About

Malvaux

Malvaux is the name given to the forest that stretches along the north-western slopes of the city of Biel/Bienne to the villages of Macolin and Evilard. This forest is located on a 300-meter-high slope of the Jura mountain range. We’ve chosen to name the ecomatic exploration center in this way, to remind ourselves that it’s first and foremost an encounter with the forest environment that we’re talking about.

Why does it seem important to go and ask questions in the forest, to go to this school of life? How does it move us? What practices and narratives does a forest suggest to us as partners, as opposed to urban environments or dance studios? What does the forest teach us about ourselves? What are its gifts and those of dancing in seasonal cycles? Here we are, where nothing exists without the interweaving of others, where each center is a center among other centers, where no name holds together without the weaving of its collaborations, symbioses and competitions. Here we are among multiple temporalities, among myriads of growths and putrefactions.
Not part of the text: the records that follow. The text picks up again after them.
Relaxed point defects in AgCa2TaO6 (P21/m)

Each is one defect in a periodic cell, named by the atoms that it adds and removes. Nearby atoms may have rearranged, and its site needn't be the most stable one. Unless it was free, the lattice is the bulk crystal's, which may come from another functional.

Sb in place of one Ta atom (Ag8Ca16O48SbTa7), loosely relaxed in r2SCAN:
80
Lattice="-4.6535 7.5187 -5.758 -4.6535 -7.5187 -5.758 -11.775 0 0.1625" pbc="T T T"
Ag -21.075 0.004 -11.349
O -13.471 -0.343 -10.458
O -19.328 -0.335 -10.391
O -11.134 0.373 -9.367
O -17.039 0.366 -9.277
Ca -10.072 -1.884 -8.902
O -7.55 1.867 -8.911
Ca -15.946 -1.887 -8.827
O -13.424 1.88 -8.822
Ta -12.866 -0.001 -8.559
Sb -6.982 -0.001 -8.638
Ta -18.756 3.751 -8.477
O -12.314 -1.882 -8.295
Ca -9.793 1.881 -8.288
O -18.189 -1.87 -8.21
Ca -15.667 1.88 -8.217
O -8.714 -3.39 -7.832
O -14.599 -0.376 -7.756
O -8.702 -0.366 -7.843
O -8.712 4.124 -7.826
O -14.599 -3.395 -7.742
O -14.601 4.125 -7.749
O -12.262 -4.105 -6.658
O -6.376 -4.099 -6.744
O -12.267 0.343 -6.66
O -6.412 0.331 -6.724
O -12.261 3.412 -6.664
O -6.376 3.419 -6.741
Ca -7.663 -1.866 -6.118
Ca -7.664 5.639 -6.119
O -9.823 -5.638 -6.007
Ca -13.56 -1.88 -6.035
O -9.833 1.876 -6
Ca -13.55 5.634 -6.037
O -15.717 -5.637 -5.933
O -15.723 1.875 -5.932
Ag -4.655 -3.76 -5.761
Ag -10.542 -3.76 -5.679
Ag -10.546 -0.004 -5.679
Ag -10.542 3.758 -5.68
Ag -16.436 -0.009 -5.613
Ag -16.429 3.757 -5.599
O -11.261 -1.883 -5.352
O -5.368 -1.884 -5.426
O -11.252 5.641 -5.358
O -5.362 5.641 -5.43
Ca -7.525 -5.641 -5.324
Ca -7.536 1.882 -5.323
Ca -13.422 -5.651 -5.24
Ca -13.421 1.878 -5.24
O -8.821 -3.415 -4.7
O -8.831 -0.349 -4.692
O -8.823 4.104 -4.694
O -14.709 -3.42 -4.615
O -14.711 -0.339 -4.619
O -14.708 4.097 -4.619
O -6.484 -4.127 -3.616
O -6.483 0.369 -3.617
O -6.482 3.39 -3.611
O -12.369 -4.128 -3.526
O -12.37 0.371 -3.531
O -12.372 3.394 -3.529
Ca -11.302 -1.878 -3.06
Ca -5.414 -1.881 -3.14
O -8.77 1.879 -3.066
O -2.881 1.883 -3.141
Ta -2.33 3.764 -2.882
Ta -8.215 -3.758 -2.804
Ta -8.214 -0.001 -2.8
Ta -8.214 3.756 -2.797
Ta -14.102 0 -2.72
O -13.551 -1.885 -2.461
O -7.659 -1.881 -2.536
Ca -11.017 1.876 -2.462
Ca -5.129 1.874 -2.541
O -4.06 -0.373 -2.073
O -9.946 -0.371 -1.988
O -1.719 0.338 -0.984
O -7.601 0.348 -0.909
Ag -5.885 0.002 0.077

Sb in place of one Ta atom (Ag8Ca16O48SbTa7, charge +2), loosely relaxed in r2SCAN:
80
Lattice="-4.6535 7.5187 -5.758 -4.6535 -7.5187 -5.758 -11.775 0 0.1625" pbc="T T T"
O -13.437 -0.295 -10.527
O -19.397 0.117 -10.337
O -11.127 0.322 -9.449
O -17.735 1.986 -9.071
O -17.621 -0.955 -9.009
Ca -15.659 -2.13 -8.895
Ca -10.031 -1.884 -8.922
O -13.329 1.885 -8.809
Ta -12.873 -0.023 -8.638
Sb -7.169 0.439 -8.577
Ta -7.175 3.705 -8.539
O -12.311 -1.879 -8.296
Ca -15.603 1.837 -8.206
O -8.201 2.012 -8.169
Ca -10.397 1.911 -8.024
O -14.775 4.027 -8.026
O -8.653 -3.453 -7.94
O -17.795 -1.985 -7.932
O -14.647 -0.346 -7.891
O -8.579 -0.599 -7.82
O -8.692 4.397 -7.73
O -14.488 -3.526 -7.583
O -6.372 -3.973 -6.77
O -12.177 0.371 -6.76
O -12.178 3.335 -6.786
O -6.282 3.518 -6.774
O -12.148 -4.075 -6.668
O -6.375 0.421 -6.729
O -9.745 -5.611 -6.078
O -15.915 -5.53 -6.102
Ca -7.554 -1.826 -6.124
Ca -7.586 5.726 -6.064
Ca -13.516 -1.904 -6.021
O -15.65 1.945 -5.941
Ag -4.707 -7.382 -5.769
Ag -4.672 -3.678 -5.764
O -9.892 1.876 -5.774
Ca -13.509 5.95 -5.807
Ag -10.449 -3.748 -5.713
Ag -10.558 3.8 -5.667
Ca -13.653 -5.496 -5.626
Ag -10.555 -0.043 -5.638
Ag -16.388 0.056 -5.631
Ag -16.346 3.854 -5.63
Ca -7.472 -5.577 -5.369
Ca -7.558 1.967 -5.418
O -11.21 5.705 -5.422
O -5.273 5.711 -5.437
O -11.247 -1.926 -5.32
O -5.294 -1.796 -5.343
Ca -13.339 1.868 -5.304
O -8.734 -3.419 -4.78
O -14.641 -0.311 -4.721
O -8.911 -0.434 -4.572
O -14.64 4.247 -4.629
O -8.911 4.216 -4.591
O -14.667 -3.547 -4.547
O -6.52 -4.002 -3.669
O -12.306 3.405 -3.663
O -6.445 3.391 -3.668
O -12.295 0.357 -3.586
O -6.472 0.352 -3.565
O -2.731 1.872 -3.212
Ca -5.503 -1.811 -3.089
O -8.708 1.9 -3.105
Ca -11.157 -1.634 -3.028
Ta -8.273 -3.69 -2.836
Ta -14.043 -0.086 -2.817
Ta -8.19 0.042 -2.787
Ta -14.047 3.729 -2.79
Ta -8.114 3.745 -2.793
O -13.431 -1.995 -2.686
Ca -10.976 1.906 -2.597
Ca -5.02 1.875 -2.631
O -7.767 -1.852 -2.421
O -3.997 -0.335 -2.182
O -9.906 -0.2 -1.819
O -1.746 0.262 -1.055
O -7.583 0.405 -0.849
Ag -5.836 0.057 0.024

Sb in place of one Ta atom (Ag8Ca16O48SbTa7, charge +4), loosely relaxed in r2SCAN:
80
Lattice="-4.6535 7.5187 -5.758 -4.6535 -7.5187 -5.758 -11.775 0 0.1625" pbc="T T T"
O -13.425 -0.282 -10.555
O -19.417 0.063 -10.274
O -11.1 0.306 -9.535
O -17.6 -0.901 -8.971
O -17.759 1.99 -9.044
Ca -15.648 -2.131 -8.907
Ca -10.028 -1.897 -8.901
O -13.284 1.887 -8.824
Ta -12.867 -0.031 -8.665
Ta -12.776 -3.781 -8.53
Sb -7.188 0.477 -8.52
Ta -7.168 3.716 -8.535
O -12.318 -1.88 -8.304
Ca -15.592 1.851 -8.247
O -8.224 2.043 -8.12
O -17.85 -1.934 -7.965
Ca -10.423 1.907 -8.037
O -14.765 4.02 -8.026
O -8.637 -3.454 -7.942
O -14.634 -0.321 -7.942
O -8.603 -0.576 -7.77
O -8.672 4.44 -7.72
O -14.514 -3.525 -7.567
O -6.353 -3.972 -6.791
O -12.11 0.405 -6.833
O -12.149 3.334 -6.809
O -6.277 3.541 -6.772
O -6.391 0.432 -6.688
O -12.172 -4.077 -6.65
O -9.76 -5.613 -6.088
Ca -7.568 -1.835 -6.094
O -15.926 -5.553 -6.045
Ca -13.518 -1.946 -5.998
O -15.644 1.942 -5.972
Ca -7.577 5.71 -6.033
Ag -4.704 -7.424 -5.753
O -9.884 1.872 -5.779
Ca -13.493 5.909 -5.804
Ag -10.457 -3.751 -5.721
Ag -4.675 -3.69 -5.745
Ag -16.379 0.067 -5.651
Ag -10.551 3.791 -5.664
Ca -13.653 -5.521 -5.595
Ag -10.559 -0.037 -5.634
Ag -16.333 3.844 -5.644
Ca -7.483 -5.577 -5.406
O -11.252 -1.922 -5.355
O -5.28 -1.789 -5.385
Ca -7.563 2.018 -5.413
O -11.197 5.7 -5.431
O -5.266 5.687 -5.421
Ca -13.329 1.875 -5.348
O -8.739 -3.429 -4.788
O -14.627 -0.304 -4.758
O -14.63 4.22 -4.639
O -8.926 4.212 -4.568
O -14.683 -3.556 -4.54
O -9.014 -0.49 -4.463
O -6.504 -3.963 -3.689
O -12.289 3.444 -3.673
O -6.461 3.383 -3.65
O -12.276 0.368 -3.635
O -6.501 0.335 -3.523
O -2.702 1.863 -3.231
Ca -5.516 -1.819 -3.093
Ca -11.104 -1.632 -3.065
O -8.742 1.895 -3.082
Ta -14.017 -0.111 -2.865
Ta -8.274 -3.686 -2.849
Ta -14.044 3.703 -2.799
O -13.398 -2.001 -2.743
Ta -8.204 0.057 -2.739
Ca -11.007 1.918 -2.559
Ca -5.007 1.879 -2.639
O -7.799 -1.847 -2.401
O -3.984 -0.309 -2.239
O -9.95 -0.19 -1.715
O -1.718 0.236 -1.101
O -7.595 0.398 -0.82
Ag -5.835 0.055 0.022

Sb in place of one Ta atom (Ag8Ca16O48SbTa7, charge +3, atomic moments summing to 0.9 μB), loosely relaxed in r2SCAN:
80
Lattice="-4.6535 7.5187 -5.758 -4.6535 -7.5187 -5.758 -11.775 0 0.1625" pbc="T T T"
O -13.441 -0.287 -10.532
O -19.391 0.071 -10.316
O -11.121 0.314 -9.493
O -17.735 1.985 -9.067
O -17.622 -0.937 -8.989
Ca -15.644 -2.141 -8.913
Ca -10.023 -1.894 -8.902
O -13.313 1.892 -8.811
Ta -12.873 -0.02 -8.644
Sb -7.178 0.482 -8.553
Ta -12.775 -3.767 -8.541
Ta -7.184 3.717 -8.531
O -12.314 -1.871 -8.294
Ca -15.6 1.858 -8.215
O -8.241 2.044 -8.214
O -17.825 -1.942 -7.952
Ca -10.424 1.917 -8.029
O -14.764 4.038 -8.006
O -8.643 -3.446 -7.923
O -14.652 -0.329 -7.925
O -8.591 -0.573 -7.804
O -8.687 4.424 -7.722
O -14.501 -3.524 -7.575
O -6.36 -3.972 -6.774
O -12.149 0.393 -6.789
O -12.17 3.346 -6.787
O -6.287 3.524 -6.777
O -12.162 -4.069 -6.658
O -6.388 0.439 -6.715
O -15.918 -5.55 -6.06
O -9.763 -5.606 -6.067
Ca -7.58 -1.827 -6.115
Ca -13.516 -1.918 -6.009
Ca -7.592 5.72 -6.047
O -15.65 1.946 -5.949
Ag -4.706 -7.416 -5.757
O -9.876 1.881 -5.786
Ca -13.502 5.899 -5.841
Ag -10.454 -3.736 -5.722
Ag -4.668 -3.689 -5.748
Ag -16.384 0.064 -5.653
Ag -10.551 3.801 -5.669
Ca -13.646 -5.506 -5.612
Ag -10.555 -0.03 -5.633
Ag -16.344 3.85 -5.634
Ca -7.481 -5.569 -5.379
O -5.291 -1.791 -5.382
Ca -7.556 1.985 -5.392
O -11.208 5.705 -5.429
O -5.283 5.696 -5.425
O -11.248 -1.913 -5.331
Ca -13.331 1.882 -5.315
O -8.746 -3.416 -4.776
O -14.645 -0.306 -4.732
O -14.641 4.235 -4.627
O -8.919 4.225 -4.578
O -14.662 -3.541 -4.546
O -8.938 -0.443 -4.538
O -6.514 -3.972 -3.677
O -6.45 3.396 -3.655
O -12.295 0.374 -3.596
O -12.308 3.428 -3.65
O -6.482 0.352 -3.549
O -2.736 1.868 -3.217
Ca -5.502 -1.811 -3.099
O -8.723 1.905 -3.093
Ca -11.138 -1.63 -3.044
Ta -8.269 -3.683 -2.838
Ta -14.031 -0.099 -2.842
Ta -8.197 0.054 -2.766
Ta -14.053 3.704 -2.785
O -13.418 -1.99 -2.709
Ca -10.992 1.92 -2.573
Ca -5.024 1.886 -2.618
O -7.772 -1.842 -2.419
O -3.991 -0.313 -2.199
O -9.926 -0.192 -1.781
O -1.738 0.257 -1.07
O -7.589 0.405 -0.841
Ag -5.835 0.054 0.015

Pd in place of one Ag atom (Ag7Ca16O48PdTa8, charge +1), loosely relaxed in r2SCAN:
80
Lattice="-4.6535 7.5187 -5.758 -4.6535 -7.5187 -5.758 -11.775 0 0.1625" pbc="T T T"
O -13.403 -0.311 -10.594
O -19.535 -0.422 -10.188
O -10.893 0.306 -9.784
O -17.051 0.35 -9.214
Ca -9.933 -1.895 -8.967
O -13.28 1.863 -8.916
Ca -15.974 -1.868 -8.807
O -7.57 1.873 -8.848
Ta -12.774 -0.041 -8.695
Ta -7.015 0.004 -8.575
O -12.199 -1.891 -8.397
Ca -9.852 1.812 -8.268
Ca -15.588 1.87 -8.311
O -18.215 -1.883 -8.18
O -14.437 -0.372 -7.895
O -8.694 -3.445 -7.831
O -14.594 4.072 -7.784
O -8.675 4.137 -7.783
O -14.571 -3.312 -7.745
O -8.727 -0.4 -7.673
O -11.911 0.495 -7.01
O -6.359 -4.099 -6.757
O -6.33 3.45 -6.772
O -12.235 3.418 -6.674
O -12.281 -4.084 -6.647
O -6.432 0.322 -6.643
Ca -7.62 5.642 -6.17
Ca -7.653 -1.925 -6.11
O -9.858 -5.64 -6.036
Ca -13.569 -1.943 -6.048
O -15.686 1.868 -6.016
Ca -13.601 5.656 -5.953
O -9.768 1.859 -5.944
O -15.766 -5.649 -5.81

Our center has no walls. Its roof is the sky, with rain, mists, reflections of the sun on foliage, winds and stars. Its soil is a living humus that extends deep down, full of odors, rough, soft and pungent. Trees and vegetation envelop us. Here we experience a distance from the view, from the balcony, from having a view on, from looking at the world as if on a painting or a set. We’re moving away from the Renaissance perspective of knowledge. We return to plural, mismatched, reinvented, felt perspectives. We’re in, amongst, breathing together in this orchestra of the living. Among squirrels, beeches, firs, mosquitoes, limestone, beetles, clay, ivy, boulders, green woodpeckers, hinds, winds, foxes and oaks. Other human activities include the parcours vita, footpaths, hermitages, forest schools, cemeteries, huts, national roads and forestry companies. Among our feelings, our perceptions, our imaginations, our bodies and their movements, among us in groups, in communities.

Ecosomatics

In naming our practices ‘ecosomatic’ we wish to participate in the development of a field at the crossroads of the arts, ecology and society. It’s a recent name for a relationship with living things that is not new in itself, but one that needs to be recreated, like reactivating lost paths. Above all, it’s about relationships, understanding ourselves as part of the interactions and interdependencies of living beings other than humans. We support the urgency of embodied, situated knowledge, of which our bodies, understood in these local ecologies, become both receptacles and channels. We work for the future of the Earth, and we defend, feel, live, create and love our belonging to the Earth system.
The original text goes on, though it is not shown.